Each line of the data below that includes the string "PBEsol" must be copied.

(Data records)

__________________________________________________

Relaxed structures: LiNbO2

The amount of Se in LiNbO2 was varied, by putting it in place of one O atom in cells of 72, 32 and 8 atoms. In each cell the atoms and the lattice relaxed.

LiNbO2 (P63/mmc), relaxed in WC (GPAW):
{"group": "P6_3/mmc", "cell": {"a": 2.896, "c": 10.463}, "sites": [["Li", "2a", 0, 0, 0], ["Nb", "2c", "1/3", "2/3", 0.25], ["O", "4f", "1/3", "2/3", 0.6247]]}

LiNbO2 (P63/mmc), relaxed in LAK (VASP):
{"group": "P6_3/mmc", "cell": {"a": 2.953, "c": 10.557}, "sites": [["Li", "2a", 0, 0, 0], ["Nb", "2c", "1/3", "2/3", 0.25], ["O", "4f", "1/3", "2/3", 0.6217]]}

Se substituting for O in LiNbO2 (P63/mmc), 2.78% Se, relaxed in r2SCAN (our DFT code):
{"group": "P3m1", "cell": {"a": 8.766, "c": 10.554}, "sites": [["Li", "3d", 0.221, 0.1105, 0.0004], ["Li", "3d", 0.2217, 0.4434, 0.5006], ["Li", "3d", 0.2227, 0.4454, 0.0015], ["Li", "3d", 0.2752, 0.1376, 0.4977], ["Li", "3d", 0.5532, 0.1065, 0.5011], ["Li", "3d", 0.5558, 0.1116, 0.0008], ["Nb", "1a", 0, 0, 0.2489], ["Nb", "1b", "1/3", "2/3", 0.2487], ["Nb", "1c", "2/3", "1/3", 0.2476], ["Nb", "3d", 0.1107, 0.5554, 0.7541], ["Nb", "3d", 0.1144, 0.2288, 0.755], ["Nb", "3d", 0.4457, 0.2229, 0.7537], ["Nb", "6e", 0.0007, 0.3341, 0.2471], ["O", "1a", 0, 0, 0.8779], ["O", "1b", "1/3", "2/3", 0.6287], ["O", "1b", "1/3", "2/3", 0.8788], ["O", "1c", "2/3", "1/3", 0.6272], ["O", "1c", "2/3", "1/3", 0.8787], ["O", "3d", 0.1106, 0.5553, 0.374], ["O", "3d", 0.111, 0.222, 0.1224], ["O", "3d", 0.1118, 0.5559, 0.1226], ["O", "3d", 0.1143, 0.2286, 0.3692], ["O", "3d", 0.4448, 0.2224, 0.1229], ["O", "3d", 0.4474, 0.2237, 0.3736], ["O", "6e", 0.3361, 0.0018, 0.8794], ["O", "6e", 0.3399, 0.0004, 0.6282], ["Se", "1a", 0, 0, 0.587]]}

Se substituting for O in LiNbO2 (P63/mmc), 6.25% Se, relaxed in HSE06 (our DFT code):
{"group": "P3m1", "cell": {"a": 5.851, "c": 11.022}, "sites": [["Li", "1b", "1/3", "2/3", 0.002], ["Li", "1b", "1/3", "2/3", 0.5506], ["Li", "3d", 0.3355, 0.1678, 0.9989], ["Li", "3d", 0.3456, 0.1728, 0.4596], ["Nb", "1a", 0, 0, 0.2388], ["Nb", "1c", "2/3", "1/3", 0.7645], ["Nb", "3d", 0.002, 0.501, 0.2401], ["Nb", "3d", 0.1699, 0.3398, 0.7699], ["O", "1a", 0, 0, 0.8868], ["O", "1c", "2/3", "1/3", 0.1243], ["O", "1c", "2/3", "1/3", 0.3633], ["O", "3d", 0.0084, 0.5042, 0.6522], ["O", "3d", 0.1663, 0.3326, 0.3576], ["O", "3d", 0.1673, 0.3346, 0.1223], ["O", "3d", 0.503, 0.0061, 0.8882], ["Se", "1a", 0, 0, 0.6035]]}

Se substituting for O in LiNbO2 (P63/mmc), 6.25% Se, relaxed in PBEsol (our DFT code):
{"group": "P3m1", "cell": {"a": 5.859, "c": 10.756}, "sites": [["Li", "1b", "1/3", "2/3", 0.0019], ["Li", "1b", "1/3", "2/3", 0.5225], ["Li", "3d", 0.3339, 0.167, 0.9999], ["Li", "3d", 0.3694, 0.1847, 0.4769], ["Nb", "1a", 0, 0, 0.2448], ["Nb", "1c", "2/3", "1/3", 0.7594], ["Nb", "3d", 0.0022, 0.5011, 0.2437], ["Nb", "3d", 0.1703, 0.3406, 0.7641], ["O", "1a", 0, 0, 0.8839], ["O", "1c", "2/3", "1/3", 0.1244], ["O", "1c", "2/3", "1/3", 0.3685], ["O", "3d", 0.0041, 0.5021, 0.6406], ["O", "3d", 0.1666, 0.3332, 0.123], ["O", "3d", 0.1687, 0.3373, 0.3651], ["O", "3d", 0.5029, 0.0059, 0.8853], ["Se", "1a", 0, 0, 0.5987]]}

Se substituting for O in LiNbO2 (P63/mmc), 6.25% Se, relaxed in r2SCAN (our DFT code):
{"group": "P3m1", "cell": {"a": 5.885, "c": 10.808}, "sites": [["Li", "1b", "1/3", "2/3", 0.0021], ["Li", "1b", "1/3", "2/3", 0.5221], ["Li", "3d", 0.334, 0.167, 0.9998], ["Li", "3d", 0.3688, 0.1844, 0.4769], ["Nb", "1a", 0, 0, 0.2445], ["Nb", "1c", "2/3", "1/3", 0.7595], ["Nb", "3d", 0.0024, 0.5012, 0.2435], ["Nb", "3d", 0.1703, 0.3407, 0.7642], ["O", "1a", 0, 0, 0.8842], ["O", "1c", "2/3", "1/3", 0.1243], ["O", "1c", "2/3", "1/3", 0.3692], ["O", "3d", 0.0045, 0.5023, 0.6408], ["O", "3d", 0.1667, 0.3334, 0.1227], ["O", "3d", 0.1687, 0.3375, 0.3649], ["O", "3d", 0.5028, 0.0055, 0.8856], ["Se", "1a", 0, 0, 0.599]]}

Se substituting for O in LiNbO2 (P63/mmc), 25% Se, relaxed in HSE06 (our DFT code):
8
Lattice="3.0144 0 0 -1.5072 2.6105 0 0 0 11.4924" pbc="T T T"
Li 0 0 0.025
O 1.507 0.87 1.495
Nb 0 1.74 2.74
O 1.507 0.87 4.056
Li 0 0 5.185
Se 0 1.74 7.264
Nb 1.507 0.87 9.07
O 0 1.74 10.388

Se substituting for O in LiNbO2 (P63/mmc), 25% Se, relaxed in PBEsol (our DFT code):
8
Lattice="3.0113 0 0 -1.5056 2.6078 0 0 0 11.4552" pbc="T T T"
Li 0 0 0.037
O 1.506 0.869 1.476
Nb 0 1.739 2.729
O 1.506 0.869 4.045
Li 0 0 5.171
Se 0 1.739 7.227
Nb 1.506 0.869 9.044
O 0 1.739 10.364

Se substituting for O in LiNbO2 (P63/mmc), 25% Se, relaxed in r2SCAN (our DFT code):
8
Lattice="3.0318 0 0 -1.5159 2.6256 0 0 0 11.4968" pbc="T T T"
Li 0 0 0.034
O 1.516 0.875 1.481
Nb 0 1.75 2.738
O 1.516 0.875 4.065
Li 0 0 5.197
Se 0 1.75 7.253
Nb 1.516 0.875 9.072
O 0 1.75 10.4

Se substituting for O in LiNbO2 (P63/mmc), 25% Se, relaxed in WC (GPAW):
8
Lattice="3.0167 0 0 -1.5084 2.6126 0 0 0 11.5226" pbc="T T T"
Li 0 0 0.048
O 1.508 0.871 1.492
Nb 0 1.742 2.742
O 1.508 0.871 4.051
Li 0 0 5.213
Se 0 1.742 7.279
Nb 1.508 0.871 9.097
O 0 1.742 10.407

Se substituting for O in LiNbO2 (P63/mmc), 25% Se, relaxed in LAK (VASP):
8
Lattice="3.0831 0 0 -1.5416 2.67 0 0 0 11.6384" pbc="T T T"
Li 0 0 0.019
O 1.542 0.89 1.493
Nb 0 1.78 2.775
O 1.542 0.89 4.138
Li 0 0 5.26
Se 0 1.78 7.339
Nb 1.542 0.89 9.173
O 0 1.78 10.537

__________________________________________________

▶ _RESPONSE_:
Se substituting for O in LiNbO2 (P63/mmc), 6.25% Se, relaxed in PBEsol (our DFT code):
Se substituting for O in LiNbO2 (P63/mmc), 25% Se, relaxed in PBEsol (our DFT code):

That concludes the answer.